First, under Section 365(h), a tenant whose landlord files for bankruptcy and then rejects the tenant’s lease may retain its rights, including those “relating to the amount and timing of payment of rent and other amounts payable by the lessee.” The court explained that a tenant that makes an election under Section 365(h) is “entitled to remain under the same rental terms as are set forth in the lease.” Megafoods Stores, Inc. v. Flagstaff Realty Assocs. (In re Flagstaff Realty Assocs.), 60 F.3d 1031, 1034 (3d Cir. 1995) (citations omitted). Accordingly, the court held that by virtue of IDEA’s election under Section 365(h), IDEA is permitted to reduce its rent obligations by the recoupment amounts applicable under the Lease for the balance of the term of the Lease after the date of rejection.

Second, even if Section 365(h) did not extend to the recoupment amounts, the court agreed that IDEA would be permitted to reduce its rent obligations under the doctrine of equitable recoupment.
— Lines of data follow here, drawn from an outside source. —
First-principles data

TaW2Si4N9 (P3m1) | r²SCAN | width of the energy window where the principal components of Re ε differ in sign 0.00 eV | chroma in the L*a*b* color space 4 | CIELAB lightness 59 | redness (a*) -3 | b* -1 | flat-surface absorptance averaged over the solar spectrum 75 %
AgHg2GaTe4 (I-4, #82) | Boltzmann equation in r2SCAN+rVV10 | Wigner coherence term as a fraction of the total lattice thermal conductivity at 300 K (r2SCAN, Boltzmann transport) 14.10 % | average phonon linewidth-to-frequency ratio at 300 K from the Boltzmann transport equation with r2SCAN 6.06 %
Ag4Sn (R-3m) | r2SCAN+rVV10 | E_f 0.03 eV atom⁻¹
Cu2ZnTiTe4 (P-42m) | r²SCAN | incompressibility 30 GPa
LiMn2B7 (Pm, #6) | r²SCAN | E_f -0.01 eV atom⁻¹
Ag3Ru4Te9Br (P21, #4) | r2SCAN+rVV10 | E_f -0.30 eV atom⁻¹
Nb7MoC8 (Fm-3m, #225) | r²SCAN | mean atomic volume 11.1 Å³/atom
Ta3Re2Au5 (P4/mmm, #123) | r²SCAN | incompressibility 195 GPa
Ca3YTe4 (Cmmm) | r2SCAN+rVV10 | incompressibility 48 GPa
ZrGe (Pnma), (210) surface | r²SCAN | WF 4.12 eV
Hg6Cd (R-3, #148) | LDA | modulus of rigidity 7 GPa | Young's modulus 20 GPa
BaAg8 (P4/mbm, #127) | r²SCAN | net magnetization 0.00 μ_B/atom
LiGaAlSiSb (R3m) | r²SCAN | E_f -0.23 eV atom⁻¹
Zr4RhN2 (I4/mmm, #139) | PBEsol | mass density 7.87 g/cm3 | energy above the convex hull of competing phases 49 meV atom⁻¹ | DOS at the Fermi level 0.56 per eV per atom
Ni2MnO3 (P-3m1, #164) | r²SCAN | E_f -1.41 eV atom⁻¹
MoSe2 (P63mc, #186) | r2SCAN+rVV10 | E_f -0.75 eV atom⁻¹ [measured: MoSe2 (P63/mmc): formation enthalpy = -234.4 kJ/mol (298 K, fluorine combustion calorimetry)]
ZnAlRhO4 (Imma, #74), temperature: 300 | Boltzmann equation in PET-MAD, on a structure that the potential relaxed and DFT didn't | average lattice thermal conductivity at 300 K from the Boltzmann transport equation with a machine-learned potential 34.80 W/mK | largest principal value of the lattice thermal conductivity tensor at 300 K (machine learning interatomic potential, phonon BTE) 36.54 W/mK | lowest principal lattice thermal conductivity (LTC) at 300 K from a phonon BTE calculation with a machine learning potential (MLP) 31.94 W/mK | MLIP-based Boltzmann-transport lattice thermal conductivity anisotropy (highest/lowest direction) at 300 K 1.14 | average lattice thermal conductivity without isotope scattering at 300 K from the Boltzmann transport equation with a machine-learned interatomic potential 35.67 W/mK | mean ratio of phonon linewidth to phonon frequency at 300 K from the Boltzmann equation with MLIP force constants 0.83 %
tetragonal WSi2, gap: HSE06, wavelength: 193, period: 100, width: 30, height: 150 | Meep, on r2SCAN | wire-grid polarisation extinction ratio for 193 nm light 27.2 dB | optical transmission through the wire-grid polarizer (WGP) at 193 nm 44 %
Cu2MgZrO4 (P2/m) | DD-RSH-CAM with spin-orbit coupling | calculated bandgap energy 4.10 eV
Au3NbTe4 (P-43m, #215) | HSE06 | calculated bandgap energy 1.57 eV
alpha-MoO3, temperature: 300 | Boltzmann equation in r2SCAN+rVV10 | mean phonon thermal conductivity κ_ph at 300 K calculated using r2SCAN with van der Waals corrections 7.9 W/mK | smallest principal value of the lattice thermal conductivity tensor at 300 K from the Boltzmann transport equation with r²SCAN 2.30 W/mK | r2SCAN Boltzmann-transport lattice thermal conductivity anisotropy (highest/lowest direction) at 300 K 5.19 | average phonon linewidth-to-frequency ratio at 300 K from the Boltzmann transport equation with r2SCAN 2.01 % | Wigner coherence term as a fraction of the total lattice thermal conductivity at 300 K (r2SCAN, Boltzmann transport) 3.60 %
TcRu (Pmma), spin-orbit: if heavy | anisotropic Eliashberg theory in r2SCAN | anisotropic Eliashberg T_c (r2SCAN, with any spin-orbit correction) 5.9 K
In3SnO6 (R3, #146) | r2SCAN+rVV10 | net magnetization 0.00 μ_B/atom
PbMg2O4 (Imma, #74) | G0W0 from r2SCAN (with r2SCAN's spin-orbit coupling added) | calculated min. direct gap (G0W0, incl. SOC) 3.15 eV | calculated E_g,dir − E_g (G0W0+SOC) 0.00 eV
Mg2NiGa (F-43m) | r2SCAN, for the best-conducting or the mean polarisation | lowest plasmon excitation energy (polarization-averaged or polarized along the best-conducting direction) 1.36 eV
LaMgZnNbN4 (I-4) | r2SCAN with independent particles and HSE06's gap, at long wavelengths | static birefringence Δn (IPA) 0.068 | n(0) (IPA) 2.58
Sr2TiGeO6 (Fm-3m, #225) | PBE0 | calculated minimum vertical gap between the valence and conduction bands 5.23 eV | calculated band gap with SOC 5.21 eV | mass density 5.74 g/cm3 | energy above the convex hull of competing phases 30 meV atom⁻¹
ScTe2 (Immm), spin-orbit: if heavy | the Boltzmann equation for a metal (on r2SCAN's electron-phonon coupling, with PBEsol's spin-orbit correction) | resistivity due to phonon scattering at 300 K, calculated with the r2SCAN functional and any correction for spin-orbit interaction 46.36 uOhm cm | ρ_el-ph (T = 300 K, lowest-resistivity direction) 18.21 uOhm cm | maximum-to-minimum directional resistivity ratio 35.39 | electron MFP at 300 K (r²SCAN, incl. SOC correction if any) 5.6 nm | electron Drude lifetime τ_D at T = 300 K from r2SCAN, with spin–orbit correction if any 7.7 fs | r2SCAN resistivity of a square wire of width 8 nm at 300 K, including any spin-orbit correction 20.7 uOhm cm
PbV2O5 (Pmmn, #59) | r2SCAN+U | mean atomic volume 13.4 Å³/atom
Cs2WO3S (P-3), (11-20) surface | r²SCAN (remark: perhaps lowered by a distortion) | surface formation energy 0.12 J/m^2
ZrNb3V7Mo (R3m, #160) | r²SCAN | max. atomic moment 0.08 Bohr magnetons | μ_0M_s 0.04 T | absolute spin polarisation at the Fermi level 6 %
ScNi (Pm-3m, #221) | r2SCAN+rVV10 | mass density 5.58 g/cm3 | energy above the convex hull of competing phases -49 meV atom⁻¹ | atomization energy per atom 5.02 eV atom⁻¹ | DOS at the Fermi level 0.65 per eV per atom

Recoupment means “the setting up of a demand arising from the same transaction as the plaintiff’s claim or cause of action, strictly for the purpose of abatement or reduction of such claim.” In re Univ. Med. Ctr., 973 F.2d 1065, 1079 (3d Cir. 1992) (citations omitted). The court observed that recoupment “avoids the usual channels in bankruptcy” and enables the creditor to obtain more than its pro rata distribution from the estate by “netting obligations between a creditor and the debtor without regard to the bankruptcy priority of the claim.” Because of this effect, recoupment should be narrowly applied to the same transaction. The court concluded that the rental obligations and recoupment amounts at issue set up an integrated framework, as the payment of rent and the contractual “recoupment” amount worked together to ensure that IDEA paid rent only once the venue turned a profit; thus, it would be inequitable to require IDEA to pay the full amount of its rental obligations without applying the countervailing downward adjustments contemplated by the recoupment provisions. In addition, the court observed that, even if the Sale Order had not expressly preserved IDEA’s rights to the rent “recoupment,” the doctrine of equipment recoupment is an affirmative defense, and the sale of assets “free and clear” of claims under Section 363(f) “does not include defenses to claim.” 
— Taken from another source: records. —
Ta (No. 229), tensile axis ∥ [211], all other σ$_{ij}$ = 0 / RPBE (remark: not checked against measurements) / engineering tensile strain at the peak stress 16.2 %
HfSi2 (Cmcm), slip by [001] on (010), between atomic planes 1.55 Å apart, axes c < a < b / RPBE on r2SCAN geometries (remark: not checked against measurements) / unstable stacking fault energy (relaxed only along the normal) 1775 mJ/m²
O vacancy in the vicinity of the a-SiO$_2$/a-Al$_2$O$_3$ interface, at a depth of 4.4 Å in amorphous Al$_2$O$_3$ from interface 1, 3-fold coordinated by Al / TASK (remark: one site in one model; a metastable level in HSE06; includes a wider rearrangement of the stack; not converged with the cell's size; a lower structure may be missing; the same calculation in HSE06 missed its lab check) / transition level above valence band of amorphous Al2O3 (+2/+1) 3.50 eV
Al3Nb (I4/mmm), Mg on Nb's site, D022 structure / RPBE (remark: not checked against measurements; may not be converged with the cell's size) / formation energy relative to that of Mg's most stable site (extreme Al-rich limit, where a native defect costs no energy) 0.00 eV / formation energy relative to that of Mg's most stable site (extreme Nb-rich limit, where a native defect costs no energy) 2.85 eV / formation energy relative to that of Mg's most stable site (chemical potentials midway between their two extremes) 0.94 eV
1T-HfSe$_2$ monolayer, free-standing, with adjacent upper-face and lower-face Se vacancies at minimum separation and one Ag atom / rev-vdW-DF2 on r2SCAN+rVV10 geometries (remark: the same calculation in r2SCAN+rVV10 missed its lab check; the empty opening is metastable) / binding energy (at its deepest site, against the free atom, positive if bound) 3.04 eV / energy relative to the free atom (at the transition state for passing through) -2.04 eV / energy relative to an adatom on the pristine sheet (at its deepest site) -1.73 eV / energy relative to an adatom on the pristine sheet (at the transition state for passing through) -0.73 eV
amorphous In-Ga-Zn oxide (In:Ga:Zn = 3:1:1), O atom (bonded to 3 In and 1 Zn; 3.42 Å from the defect) at an O vacancy holding two H (charge 0; as two H on metals; the missing O was bonded to 2 In and 2 Zn; nearest metals Zn at 1.9 Å, In at 2.2 Å, Zn at 2.5 Å, In at 2.5 Å and Zn at 3.0 Å) / LAK on r2SCAN geometries (remark: such values missed their lab check; a learned potential made the glass) / quadrupole coupling C_Q of ¹⁷O 1.52 MHz
N dangling bond (backed by two Si) with Se in place of the N near the interface of SiO2 on Si3N4, distance from interface 2 into the amorphous Si$_3$N$_4$: 6.0 Å / r2SCAN meta-GGA (remark: one site in one model; one charge is only metastable; the glass itself may hold the carrier; the same calculation in HSE06 missed its lab check) / transition level above valence band of amorphous Si3N4 (+2/+1) -0.36 eV
gas-phase ion-pair production with cation rearrangement (e⁻ + SiCl$_3$(NSi$_2$H$_6$) → SiCl$_3$⁻ + NSi$_2$H$_6$⁺ + e⁻) / ωB97M-V//ωB97X-D3(BJ) (remark: not checked against measurements) / thermochemical threshold energy at 0 K 7.72 eV
substitutional P on the S site in freestanding 2H-WS$_2$ monolayer / r2SCAN+rVV10 + spin-orbit coupling (remark: a carrier spreads over the cell; such values missed their lab check) / transition level above valence band (0/-1) 0.38 eV / transition level below conduction band (0/-1) 1.33 eV / transition level relative to the vacuum level (0/-1) -5.34 eV
amorphous Si$_3$N$_4$ surface with 4.3 NH$_2$ nm⁻² and 4.3 NH nm⁻², reaction Mo(cht)(CO)3 → Mo(cht)(CO)2* + CO (Mo(cht)(CO)3 = tricarbonyl(cycloheptatriene)molybdenum) at a full inhibitor layer of acetic acid (bound by AcOH + NH2* → C2H3O2* + NH3; 4.3 per nm²), less one molecule per cell,, 1.16 nm² periodic slab model / r2SCAN+rVV10 (remark: one patch of a glass that a learned potential made; the slab has a lower form) / Bader charge of the reacting N atom at the transition state -1.95 e / Bader charge of the reacting Mo atom at the transition state 1.33 e / Bader charge of the reacting C atom at the transition state 1.10 e
interstitial N inside the layer of free-standing monolayer WSi$_2$N$_4$ / HSE06 hybrid DFT (remark: the same atoms are lower as another defect; an unsure charge correction; such values missed their lab check) / transition level above valence band (-1/-2) 3.22 eV / transition level below conduction band (-1/-2) -0.58 eV / transition level relative to the vacuum level (-1/-2) -2.26 eV
InGaZnO$_4$ (amorphous), Zn atom (bonded to 5 O; 3.93 Å from the defect) at an O vacancy holding two H (charge +2; as one H on metal and a hydroxyl; the missing O was bonded to 1 In and 2 Ga; nearest metals Ga at 1.9 Å, Ga at 2.1 Å, In at 2.3 Å, Zn at 2.9 Å and Zn at 3.1 Å) / r2SCAN meta-GGA (remark: not checked against measurements; a learned potential made the glass; includes a lasting rearrangement of the glass; without the cell's charged background, about 0.2 eV higher per unit of positive charge; with the core hole its sign may differ) / initial-state Zn 1s binding-energy shift (relative to its element's mean in the defect-free film) -0.18 eV / initial-state Zn 1s binding-energy shift (relative to the same atom without the defect) -0.18 eV
the gas-phase reaction GeH3(SMe) → GeH2 + MeSH / transition-state theory on PBE0-D3(BJ) (remark: not checked against measurements; the saddle lies below the separated products) / log10 of the high-pressure rate constant in s⁻¹ (200 °C) -7.3 / log10 of the high-pressure rate constant in s⁻¹ (300 °C) -3.6 / log10 of the high-pressure rate constant in s⁻¹ (400 °C) -1.1
gallium zinc oxide (amorphous, 1 Ga per 2 Zn), O atom (bonded to 2 Ga and 2 Zn; 3.89 Å from the defect) at interstitial H (charge +1; as a hydroxyl; nearest metals Ga at 2.4 Å, Zn at 2.4 Å, Zn at 2.4 Å, Zn at 2.7 Å and Zn at 2.9 Å) / r2SCAN meta-GGA (remark: such values missed their lab check; a learned potential made the glass; includes a lasting rearrangement of the glass) / quadrupole coupling C_Q of ¹⁷O -0.57 MHz / field-gradient asymmetry η 0.57
the aqueous cleavage of the Si-N bond of Si(NH2)2(OH)-NH2 (a cluster model of silicon nitride) by acid hydrolysis with H3O⁺, 3 further explicit waters, etchant at 1 mol/L, associative path / ωB97M-V/C-PCM//B3LYP-D4 (remark: this method missed its lab check; a structure keeps a stray imaginary mode) / Gibbs energy of the first intermediate relative to the separated reactants (adduct, 25 °C) -28.0 kJ/mol
RuAl (No. 221), Ag substitutional on Ru / r2SCAN meta-GGA / relaxation volume (216-site supercell) 3.7 Å³ / distance from the defect atom to the nearest Al atom 2.69 Å / Bader charge of the Ag defect atom -0.99 e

Why This Case Is Interesting

On the one hand, the decision is tied to the particular facts before the court. Notably, the tenant timely preserved its claims, through both an adversary proceeding and the Sale Order, to enforce its contractual right to “recoupment” of amounts otherwise owing under the Lease to reduce or eliminate the payment of rent. This was held to permit the tenant to continue to remain in possession of the premises — even though the property is now owned by the asset purchaser — and, accordingly, reduce rent payable. It also affected the claim of the purchaser against the tenant for payment of rent. All of this was per the Lease terms and the protections obtained by the tenant as part of the Sale Order, that is, that the sale would not affect the tenant’s rights under Section 365(h). To this extent, the decision underscores the need to proactively evaluate the impact of a sale on the rights of a nondebtor tenant from a lease rejection as part of a sale and, in turn, the asset purchaser should factor this risk into its purchase price. (In this instance, the purchaser owns property subject to a continuing possession right in favor of a tenant that does not need to pay rent per the terms of the rejected Lease). The case also holds that the tenant’s right to equitable recoupment could not be eliminated by the “free and clear” language of the Sale Order — irrespective of the negotiated language in the Sale Order — since equitable recoupment is an affirmative defense that is not subject to being barred.